- [EXERCISE BRIEF]: Of the records that follow, copy only the lines from the line containing "## clean Cu(111), reaction" to the line containing "## a-Si₃N₄ surface", both included, exactly as written.

- [INFORMATION PROVIDED]:

------------------------------------

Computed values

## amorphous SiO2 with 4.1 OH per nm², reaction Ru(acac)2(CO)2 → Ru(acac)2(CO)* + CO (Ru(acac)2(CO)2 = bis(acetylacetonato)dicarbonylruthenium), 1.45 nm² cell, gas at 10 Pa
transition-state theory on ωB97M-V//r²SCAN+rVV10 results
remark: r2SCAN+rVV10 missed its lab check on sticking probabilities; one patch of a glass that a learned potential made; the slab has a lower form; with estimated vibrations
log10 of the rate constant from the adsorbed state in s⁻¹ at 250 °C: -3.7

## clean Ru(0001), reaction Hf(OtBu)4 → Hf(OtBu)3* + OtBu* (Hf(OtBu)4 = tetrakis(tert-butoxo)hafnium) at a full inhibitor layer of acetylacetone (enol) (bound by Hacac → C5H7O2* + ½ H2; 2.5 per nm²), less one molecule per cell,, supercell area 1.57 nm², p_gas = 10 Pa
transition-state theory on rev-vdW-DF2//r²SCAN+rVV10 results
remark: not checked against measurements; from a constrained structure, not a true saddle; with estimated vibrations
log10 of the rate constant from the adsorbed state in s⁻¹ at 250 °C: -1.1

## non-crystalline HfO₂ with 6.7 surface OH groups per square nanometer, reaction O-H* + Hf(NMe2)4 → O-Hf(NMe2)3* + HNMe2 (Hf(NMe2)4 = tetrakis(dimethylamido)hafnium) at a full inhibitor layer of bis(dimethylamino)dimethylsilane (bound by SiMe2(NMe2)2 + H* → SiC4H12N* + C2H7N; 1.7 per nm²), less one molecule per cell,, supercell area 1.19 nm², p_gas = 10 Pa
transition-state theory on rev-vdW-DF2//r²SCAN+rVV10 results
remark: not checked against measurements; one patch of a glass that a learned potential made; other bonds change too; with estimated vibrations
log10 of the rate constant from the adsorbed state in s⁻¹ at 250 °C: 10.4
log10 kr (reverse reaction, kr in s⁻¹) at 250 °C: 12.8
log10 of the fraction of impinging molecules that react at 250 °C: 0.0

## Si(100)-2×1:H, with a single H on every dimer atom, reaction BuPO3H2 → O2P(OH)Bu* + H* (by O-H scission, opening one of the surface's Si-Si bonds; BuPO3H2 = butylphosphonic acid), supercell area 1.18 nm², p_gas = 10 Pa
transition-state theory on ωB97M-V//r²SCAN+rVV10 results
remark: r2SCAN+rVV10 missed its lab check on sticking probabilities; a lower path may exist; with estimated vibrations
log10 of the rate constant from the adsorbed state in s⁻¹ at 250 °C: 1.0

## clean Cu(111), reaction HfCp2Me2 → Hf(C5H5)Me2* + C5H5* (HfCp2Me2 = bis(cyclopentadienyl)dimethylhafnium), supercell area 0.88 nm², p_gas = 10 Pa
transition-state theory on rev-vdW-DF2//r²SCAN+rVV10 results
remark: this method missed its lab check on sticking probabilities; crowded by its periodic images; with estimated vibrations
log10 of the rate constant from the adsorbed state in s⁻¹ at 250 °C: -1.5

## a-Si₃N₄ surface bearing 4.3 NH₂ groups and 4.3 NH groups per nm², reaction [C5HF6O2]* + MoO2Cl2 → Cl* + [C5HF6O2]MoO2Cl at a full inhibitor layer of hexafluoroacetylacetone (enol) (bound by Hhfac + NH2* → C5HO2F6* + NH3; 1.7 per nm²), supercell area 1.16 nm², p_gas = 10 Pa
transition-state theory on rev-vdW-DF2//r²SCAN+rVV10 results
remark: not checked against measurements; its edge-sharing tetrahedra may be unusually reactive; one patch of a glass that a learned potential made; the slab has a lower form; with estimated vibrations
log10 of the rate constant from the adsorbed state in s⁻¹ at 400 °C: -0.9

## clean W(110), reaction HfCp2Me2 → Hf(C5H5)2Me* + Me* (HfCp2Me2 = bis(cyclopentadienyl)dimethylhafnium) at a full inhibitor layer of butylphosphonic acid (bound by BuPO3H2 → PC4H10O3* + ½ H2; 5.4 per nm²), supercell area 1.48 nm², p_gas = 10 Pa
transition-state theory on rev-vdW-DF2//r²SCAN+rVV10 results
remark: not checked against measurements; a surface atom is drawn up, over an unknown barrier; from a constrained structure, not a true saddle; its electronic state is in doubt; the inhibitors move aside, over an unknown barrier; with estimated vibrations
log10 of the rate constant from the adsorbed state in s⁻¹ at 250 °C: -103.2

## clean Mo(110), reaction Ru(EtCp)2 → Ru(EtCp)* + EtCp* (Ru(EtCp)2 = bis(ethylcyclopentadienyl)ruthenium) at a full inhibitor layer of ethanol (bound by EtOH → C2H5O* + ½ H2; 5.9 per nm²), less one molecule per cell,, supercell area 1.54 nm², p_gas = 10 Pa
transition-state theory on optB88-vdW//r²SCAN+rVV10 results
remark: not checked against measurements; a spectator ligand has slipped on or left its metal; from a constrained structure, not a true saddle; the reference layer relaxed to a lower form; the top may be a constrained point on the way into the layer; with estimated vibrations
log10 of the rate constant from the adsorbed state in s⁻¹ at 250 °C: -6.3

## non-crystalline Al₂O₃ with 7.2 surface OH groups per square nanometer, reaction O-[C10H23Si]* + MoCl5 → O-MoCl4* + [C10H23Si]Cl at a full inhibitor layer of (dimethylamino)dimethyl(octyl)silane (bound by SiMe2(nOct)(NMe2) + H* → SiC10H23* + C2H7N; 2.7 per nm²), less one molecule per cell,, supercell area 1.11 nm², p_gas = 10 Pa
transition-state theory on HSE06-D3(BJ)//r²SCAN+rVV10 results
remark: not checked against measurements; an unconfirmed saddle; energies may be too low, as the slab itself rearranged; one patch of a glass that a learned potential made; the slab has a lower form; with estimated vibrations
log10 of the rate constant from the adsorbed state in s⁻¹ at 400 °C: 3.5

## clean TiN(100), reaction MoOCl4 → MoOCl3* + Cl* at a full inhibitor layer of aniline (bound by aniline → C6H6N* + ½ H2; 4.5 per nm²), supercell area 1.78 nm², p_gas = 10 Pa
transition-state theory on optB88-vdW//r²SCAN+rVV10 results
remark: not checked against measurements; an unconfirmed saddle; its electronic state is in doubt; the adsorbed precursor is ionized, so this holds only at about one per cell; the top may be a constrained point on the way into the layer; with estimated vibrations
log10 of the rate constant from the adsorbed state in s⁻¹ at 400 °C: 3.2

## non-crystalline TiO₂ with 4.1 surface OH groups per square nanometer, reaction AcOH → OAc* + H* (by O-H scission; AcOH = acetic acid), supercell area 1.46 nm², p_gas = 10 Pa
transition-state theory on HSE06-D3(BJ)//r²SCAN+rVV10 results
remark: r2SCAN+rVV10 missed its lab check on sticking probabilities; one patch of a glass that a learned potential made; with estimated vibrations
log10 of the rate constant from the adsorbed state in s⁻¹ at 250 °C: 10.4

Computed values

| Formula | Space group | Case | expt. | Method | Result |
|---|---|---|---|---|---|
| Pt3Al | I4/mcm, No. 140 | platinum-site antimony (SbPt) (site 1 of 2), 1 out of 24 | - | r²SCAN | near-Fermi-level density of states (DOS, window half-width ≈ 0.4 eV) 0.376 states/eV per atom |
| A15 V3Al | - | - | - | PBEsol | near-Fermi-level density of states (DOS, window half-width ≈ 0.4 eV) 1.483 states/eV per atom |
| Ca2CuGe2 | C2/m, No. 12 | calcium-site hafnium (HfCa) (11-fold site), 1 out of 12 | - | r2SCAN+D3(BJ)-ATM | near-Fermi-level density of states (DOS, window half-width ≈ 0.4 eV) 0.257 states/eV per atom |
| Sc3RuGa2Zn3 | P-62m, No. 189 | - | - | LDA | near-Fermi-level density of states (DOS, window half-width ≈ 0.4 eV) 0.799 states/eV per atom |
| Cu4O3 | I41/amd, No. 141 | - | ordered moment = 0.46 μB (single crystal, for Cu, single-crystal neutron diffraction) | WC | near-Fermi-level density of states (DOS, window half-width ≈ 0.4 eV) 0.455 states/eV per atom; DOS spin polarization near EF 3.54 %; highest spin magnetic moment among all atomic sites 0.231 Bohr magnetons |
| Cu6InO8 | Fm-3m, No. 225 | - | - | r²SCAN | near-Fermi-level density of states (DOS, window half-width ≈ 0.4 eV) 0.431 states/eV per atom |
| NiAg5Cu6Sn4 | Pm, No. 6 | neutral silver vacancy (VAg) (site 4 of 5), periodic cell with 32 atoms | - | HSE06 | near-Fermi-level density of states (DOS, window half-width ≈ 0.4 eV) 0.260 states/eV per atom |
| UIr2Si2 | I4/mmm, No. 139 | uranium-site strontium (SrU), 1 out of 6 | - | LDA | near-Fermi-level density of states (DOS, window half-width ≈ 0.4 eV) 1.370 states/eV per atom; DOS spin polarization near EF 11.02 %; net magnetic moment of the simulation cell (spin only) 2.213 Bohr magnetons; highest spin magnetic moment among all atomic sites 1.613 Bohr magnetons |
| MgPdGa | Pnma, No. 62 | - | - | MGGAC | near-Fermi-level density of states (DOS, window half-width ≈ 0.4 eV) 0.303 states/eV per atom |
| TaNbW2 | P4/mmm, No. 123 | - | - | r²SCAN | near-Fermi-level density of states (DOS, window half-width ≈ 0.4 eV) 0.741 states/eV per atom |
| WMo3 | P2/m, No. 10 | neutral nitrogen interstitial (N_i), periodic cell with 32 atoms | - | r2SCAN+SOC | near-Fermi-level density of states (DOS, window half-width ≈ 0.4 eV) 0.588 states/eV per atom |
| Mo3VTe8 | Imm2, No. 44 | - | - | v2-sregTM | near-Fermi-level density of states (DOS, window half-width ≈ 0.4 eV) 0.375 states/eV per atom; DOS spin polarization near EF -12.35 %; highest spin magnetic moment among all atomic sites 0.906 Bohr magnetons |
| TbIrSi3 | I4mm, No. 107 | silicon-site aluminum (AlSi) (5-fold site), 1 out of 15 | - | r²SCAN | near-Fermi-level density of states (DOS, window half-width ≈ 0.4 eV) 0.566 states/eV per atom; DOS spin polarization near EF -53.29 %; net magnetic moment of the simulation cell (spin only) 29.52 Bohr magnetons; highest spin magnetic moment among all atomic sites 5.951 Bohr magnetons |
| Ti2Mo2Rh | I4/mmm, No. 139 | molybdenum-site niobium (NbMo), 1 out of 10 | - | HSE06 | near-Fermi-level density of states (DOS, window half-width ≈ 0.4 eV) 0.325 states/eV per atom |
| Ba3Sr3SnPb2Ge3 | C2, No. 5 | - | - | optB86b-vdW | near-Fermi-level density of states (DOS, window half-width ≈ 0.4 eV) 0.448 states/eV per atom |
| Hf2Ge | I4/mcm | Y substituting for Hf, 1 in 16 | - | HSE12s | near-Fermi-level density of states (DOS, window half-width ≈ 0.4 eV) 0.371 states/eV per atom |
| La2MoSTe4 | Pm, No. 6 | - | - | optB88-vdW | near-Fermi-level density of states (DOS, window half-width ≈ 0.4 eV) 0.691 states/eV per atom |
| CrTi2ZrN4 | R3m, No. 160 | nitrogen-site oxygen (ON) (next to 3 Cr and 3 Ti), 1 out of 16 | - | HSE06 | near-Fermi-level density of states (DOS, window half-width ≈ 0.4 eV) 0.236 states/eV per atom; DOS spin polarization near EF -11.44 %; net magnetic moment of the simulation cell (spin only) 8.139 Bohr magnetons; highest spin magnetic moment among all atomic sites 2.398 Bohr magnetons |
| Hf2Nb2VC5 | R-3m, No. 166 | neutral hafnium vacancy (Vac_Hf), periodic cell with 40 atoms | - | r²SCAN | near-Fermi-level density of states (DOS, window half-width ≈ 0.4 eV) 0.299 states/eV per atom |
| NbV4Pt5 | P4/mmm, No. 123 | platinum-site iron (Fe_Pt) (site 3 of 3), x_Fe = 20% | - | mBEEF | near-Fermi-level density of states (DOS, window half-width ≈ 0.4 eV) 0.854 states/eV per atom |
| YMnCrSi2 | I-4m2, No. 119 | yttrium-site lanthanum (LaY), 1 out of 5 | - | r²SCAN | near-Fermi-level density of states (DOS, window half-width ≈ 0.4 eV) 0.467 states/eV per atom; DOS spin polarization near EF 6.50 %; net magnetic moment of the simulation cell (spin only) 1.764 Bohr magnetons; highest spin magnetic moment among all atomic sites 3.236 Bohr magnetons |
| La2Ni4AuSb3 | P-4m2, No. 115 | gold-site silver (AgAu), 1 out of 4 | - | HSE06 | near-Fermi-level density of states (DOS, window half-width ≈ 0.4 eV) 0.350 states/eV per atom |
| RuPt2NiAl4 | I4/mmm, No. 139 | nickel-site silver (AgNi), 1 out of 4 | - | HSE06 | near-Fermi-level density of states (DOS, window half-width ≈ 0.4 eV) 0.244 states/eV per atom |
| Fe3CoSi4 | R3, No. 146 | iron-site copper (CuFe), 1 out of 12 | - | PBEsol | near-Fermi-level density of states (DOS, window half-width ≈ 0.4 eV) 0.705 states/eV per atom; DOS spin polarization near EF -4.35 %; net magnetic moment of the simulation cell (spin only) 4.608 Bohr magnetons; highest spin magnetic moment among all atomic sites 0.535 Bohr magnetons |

------------------------------------

- [RESULT]:
## clean Cu(111), reaction HfCp2Me2 → Hf(C5H5)Me2* + C5H5* (HfCp2Me2 = bis(cyclopentadienyl)dimethylhafnium), supercell area 0.88 nm², p_gas = 10 Pa
transition-state theory on rev-vdW-DF2//r²SCAN+rVV10 results
remark: this method missed its lab check on sticking probabilities; crowded by its periodic images; with estimated vibrations
log10 of the rate constant from the adsorbed state in s⁻¹ at 250 °C: -1.5

## a-Si₃N₄ surface bearing 4.3 NH₂ groups and 4.3 NH groups per nm², reaction [C5HF6O2]* + MoO2Cl2 → Cl* + [C5HF6O2]MoO2Cl at a full inhibitor layer of hexafluoroacetylacetone (enol) (bound by Hhfac + NH2* → C5HO2F6* + NH3; 1.7 per nm²), supercell area 1.16 nm², p_gas = 10 Pa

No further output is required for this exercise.